2512.07410

Total: 1

#1 InterAgent: Physics-based Multi-agent Command Execution via Diffusion on Interaction Graphs [PDF3] [Copy] [Kimi] [REL]

Authors: Bin Li, Ruichi Zhang, Han Liang, Jingyan Zhang, Juze Zhang, Xin Chen, Lan Xu, Jingyi Yu, Jingya Wang

Humanoid agents are expected to emulate the complex coordination inherent in human social behaviors. However, existing methods are largely confined to single-agent scenarios, overlooking the physically plausible interplay essential for multi-agent interactions.
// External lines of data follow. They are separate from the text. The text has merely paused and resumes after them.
First-principles data

Crystal	System	Method	Remark	Effective coordination number of Ti	Largest displacement of Ti from its ideal site [Å]	Largest displacement of O from its ideal site [Å]
TiO2 in the rutile structure with Y on 4 of the Ti sites and vacancies on 2 of the O sites in 8 formula units	space group P1, fully optimized lattice, most stable atomic arrangement found	PBEsol	not checked against measurements; the rutile cell is probably only metastable	4.6	0.79	1.04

formula  symmetry  functional  compression modulus [GPa]
S3Ta  C2/m, #12  r2SCAN+rVV10  41
CoLaOP  P4/nmm, #129  r²SCAN  108
Al2Ba3Ge3  Cmcm, #63  GGA-PBEsol  33
Sr2NdBiO6  P21/c  r2SCAN+rVV10  126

DFT results

| Crystal | Space group | Case | Functional | Remark | Result |
|---|---|---|---|---|---|
| single gas-phase pair of neutral Kr atoms | - | best candidate found for the electronic ground state | scalar-relativistic r2SCAN | - | HOMO energy at 1.3 Å -2.57 eV; HOMO energy at 1.4 Å -2.49 eV; HOMO energy at 1.5 Å -2.62 eV; HOMO energy at 1.6 Å -2.06 eV; HOMO energy at 1.8 Å -3.05 eV; HOMO energy at 2 Å -4.46 eV |
| AlMe2Cl adsorbed on AlN(10-10), with one OH on each top Al and one H on each top N | - | associative (non-dissociative) adsorption at 1.08 nm⁻² | ωB97M-V//r2SCAN+rVV10 | not checked against measurements; counts from the monomer, though the vapour can be largely dimers; the surface is metastable, as it has a lower form | adsorption energy E$_{ads}$ (negative = exothermic) -1.77 eV |
| CoSi | P2$_1$3 | randomly distributed Co vacancies, 3.1 defects per 100 lattice sites, i.e. 6% of the Co sublattice | PBEsol | - | ρ 6.62 g/cm3; ΔV/V$_0$ vs. the defect-free crystal with equal site count (uncertainty ≥ 0.5 percentage points) -1.0 % |
| single N-for-O substitution in amorphous-phase InGaZnO$_4$ | - | O site with Zn–O = 1.97 Å and In–O = 2.06, 2.20, 2.21 Å before defect formation | HSE06 | a learned potential made the glass; not checked against measurements, and a related check on crystals missed; one site in one model | reaction energy E$_r$ for occupying the vacant O site from ½N$_2$ (charge state going from 0 to -1, electron chemical potential at the CBM, negative if downhill) 0.66 eV; reaction energy E$_r$ for occupying the vacant O site from ½N$_2$ (charge state going from +2 to -1, electron chemical potential at the CBM, negative if downhill) 0.20 eV |
| gas-phase ionizing electron–WH$_2$Cl collision yielding Cl + WH$_2$⁺ + 2e with the ion in a rearranged structure | - | - | r2SCAN-D4//ωB97X-D3(BJ) | not checked against measurements | 0 K thermochemical limit for the reaction 12.94 eV |
| bare Ru(0001) | - | reaction AlMe2(OiPr) → AlMe(OiPr)* + Me* (AlMe2(OiPr) = isopropoxodimethylaluminium) at a full inhibitor layer of aniline (bound by aniline → C6H6N* + ½ H2; 1.9 per nm²), 1.57 nm² cell | r2SCAN+rVV10 | not checked against measurements | ΔE‡ relative to the separated reactants -1.46 eV; surface reaction barrier starting from the adsorbed state 0.59 eV; ΔE$_r$ for forming the adsorbed products from the non-interacting reactants -1.61 eV |
| interstitial Ni in amorphous SiO$_2$ | - | Fermi level in the centre of the gap | HSE06 on r2SCAN geometries | not checked against measurements; a learned potential made the glass | equilibrium charge state 1 e |
| a-InZnO (In:Zn = 5:1) | - | O atom (bonded to 4 In; 3.40 Å from the defect) at an O vacancy holding one H (charge +1; as H on metal; the missing O was bonded to 3 In and 1 Zn; nearest metals In at 2.0 Å, Zn at 2.5 Å, In at 2.6 Å, In at 2.8 Å and In at 3.0 Å) | r2SCAN | not checked against measurements; a learned potential made the glass; without the cell's charged background, about 0.2 eV higher per unit of positive charge; with the core hole its sign may differ | initial-state chemical shift of the O 1s binding energy from its mean in the defect-free film 0.25 eV; O 1s BE shift (initial state only, same atom, defective minus pristine) 0.04 eV |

| Compound | Space group | System | lab value | Theory | Remark | Result |
|---|---|---|---|---|---|---|
| copper metasilicate | Pmma | -1% biaxial strain in the (001) plane | - | DFT-LDA | not the ground state | largest atomic spin magnetic moment 0.638 μ_B |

To bridge this gap, we propose InterAgent, the first end-to-end framework for text-driven physics-based multi-agent humanoid control. At its core, we introduce an autoregressive diffusion transformer equipped with multi-stream blocks, which decouples proprioception, exteroception, and action to mitigate cross-modal interference while enabling synergistic coordination. We further propose a novel interaction graph exteroception representation that explicitly captures fine-grained joint-to-joint spatial dependencies to facilitate network learning. Additionally, within it we devise a sparse edge-based attention mechanism that dynamically prunes redundant connections and emphasizes critical inter-agent spatial relations, thereby enhancing the robustness of interaction modeling. Extensive experiments demonstrate that InterAgent consistently outperforms multiple strong baselines, achieving state-of-the-art performance. It enables producing coherent, physically plausible, and semantically faithful multi-agent behaviors from only text prompts. Our code and data will be released to facilitate future research.

Subject: Computer Vision and Pattern Recognition

Publish: 2025-12-08 10:46:01 UTC